Bermuda’s low-key check-out process, combined with an afternoon departure, converts a travel day into an action-packed half-day. Mine starts with a scooter ride to the John Smith’s Bay Beach. Within minutes of locking my bike, I am snorkeling along the reef. It’s a healthy, decent-size wall of rock and coral with striking visibility and a kaleidoscopic array of native fish. After, I’d be content to spend an hour shopping for local rums or lounging in the hotel pool. But Mike Wilson, a former freestyle skier who came to Bermuda three years ago to get serious about jumping off cliffs, shows up with a couple of headlamps. “You have time to check out a cave?” he asks.
Soon we are scrambling through an expansive cave system of crystalline pools, massive columns, and delicate, hollow soda-straw stalactites that hang from the ceiling. Mike finds the glassy pool he sometimes dives into. The trick, he tells me, is jumping out far enough to clear the rock below without scraping your head on the stalactites above. “That would suck,” he states.
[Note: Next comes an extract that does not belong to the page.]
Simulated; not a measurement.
{"film": "Rh", "face": "Rh(111)", "precursor": "Rh(CH2CHCHCH2)Cp", "co_reactants": ["O2", "CH3OH"], "abbreviations": {"CpH": "cyclopentadiene, C5H6", "Cp": "cyclopentadienyl, C5H5"}, "about": "A calculated cycle of thermal atomic layer deposition (ALD), in growth on one face of the film itself, so it says nothing of nucleation on another material. Its values are calculated, and use a measurement only where they say so. The precursor and the process may never have been tried, and volatility wasn't calculated. * marks an adsorbed species, (g) a gas and (s) a solid. Formulas show which atoms are joined, and no multiple bonds.", "caveat": "In rev-vdW-DF2's tests of this slab with Cl, CO and an adatom, a finer k-mesh than the energies' moved an energy of adsorption by up to 0.01 eV (0.6%), a wider cell (where the site was the same) by 0.04 eV (2.1%), and more held layers by 0.06 eV (3.0%), where the percentages are of those energies' mean size. The clean slab has no moment in rev-vdW-DF2, but r²SCAN+rVV10 has a magnetic state that is 3 meV an atom lower, which isn't used.", "series": ["Thermal ALD on Rh(111) with O2 and then CH3OH, in which the metal's precursor changes", "Thermal ALD on Rh(111) from Rh(CH2CHCHCH2)Cp, in which the co-reactant changes", "Thermal ALD from Rh(CH2CHCHCH2)Cp and O2 and then CH3OH, in which the film or its face changes"], "conditions": "Rh(CH2CHCHCH2)Cp at 10 Pa for 2 s, then O2 at 100 Pa for 10 s, then CH3OH at 100 Pa for 10 s, each followed by 5 s in vacuum.", "method": {"slab": "The slab was cut from the crystal at rev-vdW-DF2's lattice (a = 3.811 Å), and is 6.6 Å thick, with its lowest 50% of atoms held.", "dft": "Plane-wave PAW DFT in our DFT code. Each adsorbed fragment and each step was calculated alone on a slab about 11 to 14 Å wide. Learned potentials proposed poses and paths, and rev-vdW-DF2 gave the structures and the adsorbates' harmonic vibrations. r²SCAN+rVV10, optB88-vdW and RPBE are single points on those. optB88-vdW is close kin to rev-vdW-DF2, so their agreement shows little. RPBE has no dispersion, and can leave a molecule unbound on those structures, which acts as a false barrier to its landing, so its kinetics means little for bulky precursors.", "network": "The steps were listed by rule: the loss of each ligand, the scissions of small fragments, chosen transfers of H and of ligands, and the ways to volatile products. A step outside that list may be faster. A metal complex or silane that any of our cycles doses is taken only in the pose in which it lands, even where a step makes it on the face. Some have a form that is lower by 0.2 to about 2 eV, so such a step can be far too slow. A larger ligand breaks down only by the one or two routes that a rough search with the learned potential PET-MAD found easiest, and takes H in one order. That choice matters: for one Ru precursor, adding other cycles' carbon fragments cut the growth 7 to 600 times, and the precursor's own deposition thousands of times.", "rates": "Harmonic transition-state theory, on the adsorbates' own modes less a saddle's lowest, with those under 50 cm⁻¹ raised to that, and ideal gases with their full entropy. There's no tunnelling, and equivalent paths count once. Diffusion and a molecule's landing in its adsorbed state are assumed to have no barrier. An atom joins or leaves a solid, with no barrier, as a bare adatom. On a flat face a lone one usually lies well above the solid, so the last ligand may leave more easily at a real step or island. A metal atom can also do so with one of the face's O, as at a kink, and in a further run with one halogen. Either can give etching, which may or may not be real. Where DFT's layers of a compound film's own elements, or of Al or Zn, gather into islands, atoms also pass straight between those and the solids, which can speed etching as well as growth, though a step's values are a lone adatom's. Other atoms first have to leave theirs.", "simulation": "Our own mean-field rate equations, with 15 sites a nm² and nothing fitted to measurements, ran from the clean face until the cycles repeated, or for 20 to 100 cycles. A longer run, or shorter time steps, can change an outcome, even one that isn't marked as still changing. By-products never return, one with a metal, Si or B but no C or H leaves no faster than its vapour pressure in that functional allows (where it isn't also a reactant, and the calculated solids and 100 Pa of O2 can make it up; RPBE's is often many powers of ten above the others', and can give false etching), and the face keeps its structure. In a cycle, residues stay on top and block the face, and a solid that their chemical potentials favour is only noted. The precursor was also run by itself, on the steps that all its cycles on this face share, and once more with its metal's carbides, nitrides, oxides and phosphides free to grow and one atomic layer of the film within reach. Any carbon of its own can also become graphite, with no barrier, in a third such run, and in no other. No other solid has a surface of its own, so the model can miss the growth of an oxide that ends a real window.", "crowding": "A fragment's binding weakens as in DFT's layers of it, or of one with the same two or more atoms other than H, and steeply beyond the densest, which a small cell can make too sharp for a large ligand. Any other, and NH3, is raised by the layer's spreading pressure times its van der Waals footprint, and if it's volatile by at most its binding. A gas with a calculated vapour pressure counts as volatile above 1e-4 Pa, a sharp switch that can itself set an onset. A metal complex's saddle is raised as its reactants are, and any other by the mean of its two sides. There are no hydrogen bonds between unlike species, so NH3 and H2O are hindered too much. In 267 of our rev-vdW-DF2 calculations of a fragment or a saddle in a layer of another, made after this rule was chosen, the mean rise was 0.60 eV, and 0.93 eV by this rule, whose mean error was 0.45 eV (68% of the rises' mean size). 67% of those layers were of O, H, NH or Cp, and 89% on pure metals. A full layer can jam, since a step's products need their whole size in it, which can give a false lack of growth. Growth can be very sensitive to those sizes: making one residue 7% smaller cut one cycle's a hundredfold, and giving fragments that differ only in H their own sizes, in place of one, moved some onsets by over 200 K, in several functionals alike. The model also assumes that H crowds only H, that bare metal atoms crowd only each other, that a co-reactant's own O, N, halogen, Si, B, Al or Zn species crowd only each other (but for O beside a halide or oxide precursor), and that all the rest crowd each other. In DFT's layers those groups do crowd each other. The assumption stands in for a real layer's defects and for reactions on top of it, so the groups' amounts can add up to more than a real face holds. One further run has a single group."}, "checks_against_measurements": ["This model missed our pass mark against published processes (70% of each outcome right, and temperatures within 50 K, better than guessing their median and 75% in order). So did an earlier version, whose cases guided its changes. It ran at its own doses, on flat faces, and is fitted to no case, but wasn't built blind to any. Growth counted, self-limited or not, at any temperature that the paper tried, unless one foreign solid stayed favoured. The figures are rev-vdW-DF2's. Its new cases are too few for a pass. Of 6 processes that grew the metal, it grew it in 3, but all of those are just old cases with one more dose. In 6 that grew an oxide or a nitride, it grew no metal, but nothing else either. For 7 precursors, its temperatures of decomposition were a mean 226 K from the published ones (43% of the absolute temperature; +162 K with its sign), or 123 K (24%; +37 K) if their carbon can become graphite, against 85 K for guessing their median. Many of the published ones are only upper bounds, and one is disputed. On the old cases, which are no test of the changes, it grew the metal in 19 of the 24 that did (RPBE in 4, and rev-vdW-DF2 in 1 if every adsorbate crowds every other), and wrongly in 3 of the 11 that didn't. It was off by 78 K (16%; +58 K) in 18 lowest reported temperatures of growth, against 47 K for guessing, and by 267 K (50%; +255 K) in 8 of decomposition, or 126 K (24%; +37 K) with graphite, against 86 K. Temperatures outside 50 to 650 °C count as those ends, and without graphite 9 of the 15 precursors didn't decompose below 650 °C. Most of the processes that grew the metal burn the ligands of Ru, Rh or Ir, and none confirms the model's growth from a chloride, or of a silicide or an aluminide.", "Against the tabulated enthalpies of 26 whole reactions of 12 precursors (halides, carbonyls and RuO₄), for each molecule of precursor, the mean absolute error was 1.57 eV (47% of the mean size) in rev-vdW-DF2, 1.59 (47%) in r²SCAN+rVV10, 1.94 (57%) in optB88-vdW and 1.76 (52%) in RPBE. Every one was too far uphill in every method, so the methods' spread doesn't show this error. VASP repeated three of them in all but RPBE, and was a further 0.05 to 0.36 eV uphill (2% to 13% of the error). In rev-vdW-DF2, 93 differences between them of over 0.3 eV (5.1 on average) were 15% off, and 95% had the right sign. So rev-vdW-DF2 missed our pass mark (0.5 eV and 15%). For 3 that burn two precursors' ligands, the mean absolute error was 5.53 eV (8.9% of the mean size) in rev-vdW-DF2, 4.46 (7.1%) in r²SCAN+rVV10, 5.67 (9.1%) in optB88-vdW and 4.88 (7.8%) in RPBE. So rev-vdW-DF2 missed our pass mark (the same).", "Against 15 barriers of small molecules on Ru, Rh, Ir and NiAl, derived from measurements (three are those of functionals that match molecular beams, one of them RPBE), the mean absolute error was 0.41 eV (46% of the mean size) in rev-vdW-DF2, 0.50 (55%) in r²SCAN+rVV10, 0.35 (39%) in optB88-vdW and 0.16 (18%) in RPBE. On average rev-vdW-DF2 put the 7 from the gas 0.56 eV (77%) too low, the 5 splittings on the surface 0.29 eV (31%) too low and the 3 recombinations 0.28 eV (22%) too high. In rev-vdW-DF2, 29 differences between them of over 0.2 eV (0.87 on average) were 58% off, and 86% had the right sign. So rev-vdW-DF2 missed our pass mark (0.2 eV and 25%, with differences under 50% off and 85% right in sign). RPBE met it. Trends between faces are barely tested. No measured case had a halogen, a precursor or a large ligand, or was on Mo or a silicide.", "Against 9 binding energies of H, O and small molecules on Ru, Rh and Ir, derived from measurements, the mean absolute error was 0.33 eV (29% of the mean size) in rev-vdW-DF2, 0.49 (43%) in r²SCAN+rVV10, 0.33 (29%) in optB88-vdW and 0.29 (25%) in RPBE. In rev-vdW-DF2, all of them were too strong. RPBE's error is mostly that of NH₃ and two alkanes, which it binds too weakly or not at all. In rev-vdW-DF2, 7 differences between them of over 0.2 eV (0.61 on average) were 25% off, and 100% had the right sign. So rev-vdW-DF2 missed our pass mark (0.2 eV and 25%, with differences under 50% off and 85% right in sign). Trends between faces are barely tested. No measured case had a halogen, a precursor or a large ligand, or was on Mo or a compound."], "this_network": {"fragments": 97, "steps": {"with a saddle": 181, "with an estimated top": 4, "left out for want of a value": 1}, "layers": 13, "left_out": ["CH2* + O* → CH* + OH*"]}, "how_steps_are_given": "Each functional's list is the reaction energy and the barrier (electronic, in eV), and log10 of the rate constant per second at 200, 300 and 400 °C. All are for the bare face, and count from reactants that lie apart, so crowding changes them. A rate is the constant times each reactant's coverage, and a landing's is for one site at its dose's pressure. The bonds and the prefactor are rev-vdW-DF2's, and the prefactor goes with the electronic barrier at 300 °C.", "cycle": {"simulation": "rev-vdW-DF2's at 300 °C", "outcome": "self-limited growth", "its last cycle's balance for each Rh atom, to two figures, without traces but with side reactions, which an endless supply of gas can make huge": "Rh(CH2CHCHCH2)Cp(g) + 45 CH3OH(g) + 13 O2(g) → Rh(s) + 0.15 CpH(g) + 12 CO2(g) + 40 CO(g) + 90 H2(g) + 4.7 H2O(g)", "route": "One closed route along that cycle's net flows, for one unit of Rh. Others run beside it, so its net reaction needn't be the balance. On balance this route takes up no CH3OH.", "net": {"reaction": "Rh(CH2CHCHCH2)Cp(g) + 9 O2(g) → Rh(s) + 9 CO2(g) + 11/2 H2(g)", "electronic energy, and free energy at 200, 300 and 400 °C with each gas at 1 bar, in eV": {"rev-vdW-DF2": [-36.7, -39.66, -40.13, 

-7.468, 17.284], [-39.996, -6.683, 17.219], [-37.674, -8.612, 17.236], [-42.767, -7.653, 17.234], [-40.308, -9.684, 17.263], [-45.51, -8.896, 17.25], [-43.131, -10.898, 17.275], [-48.254, -9.889, 17.218], [-45.815, -11.83, 17.232], [-25.326, -4.443, 19.596], [-24.976, -1.437, 19.555], [-27.994, -5.544, 19.486], [-27.668, -2.54, 19.573], [-30.637, -6.577, 19.538], [-30.313, -3.624, 19.528], [-33.288, -7.785, 19.57], [-32.99, -4.727, 19.566], [-35.992, -8.922, 19.545], [-35.654, -5.851, 19.564], [-38.687, -10.014, 19.568], [-38.33, -6.961, 19.533], [-41.376, -11.138, 19.522], [-41.05, -8.081, 19.554], [-44.098, -12.21, 19.582], [-43.744, -9.189, 19.535], [-46.761, -13.323, 19.53], [-46.488, -10.283, 19.556], [-25.922, -2.877, 21.853], [-23.563, -4.804, 21.853], [-28.612, -3.978, 21.853], [-26.253, -5.905, 21.853], [-31.301, -5.079, 21.853], [-28.942, -7.006, 21.853], [-33.99, -6.18, 21.853], [-31.632, -8.107, 21.853], [-36.68, -7.281, 21.853], [-34.321, -9.207, 21.853], [-39.369, -8.382, 21.853], [-37.01, -10.308, 21.853], [-42.059, -9.483, 21.853], [-39.7, -11.409, 21.853], [-44.748, -10.584, 21.853], [-42.389, -12.51, 21.853], [-47.438, -11.684, 21.853], [-45.079, -13.611, 21.853], [-26.598, -1.226, 24.22], [-24.239, -3.152, 24.22], [-29.288, -2.327, 24.22], [-26.929, -4.253, 24.22], [-31.977, -3.428, 24.22], [-29.618, -5.354, 24.22], [-34.666, -4.528, 24.22], [-32.308, -6.455, 24.22], [-37.356, -5.629, 24.22], [-34.997, -7.556, 24.22], [-40.045, -6.73, 24.22], [-37.687, -8.657, 24.22], [-42.735, -7.831, 24.22], [-40.376, -9.758,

More crucial, it means I wouldn’t be able to stop for a sandwich on the way to the airport. Every visitor here is steered to Art Mels Spicy Dicy, an institution renowned for its sloppy fish sandwich, with coleslaw and tartar sauce, on raisin bread. Instead, skip the line and T-shirts and opt for the Flame, which, unlike Mels, features only fresh local fish.
Then get to the airport. There’s still time for a Dark ‘n’ Stormy before the flight.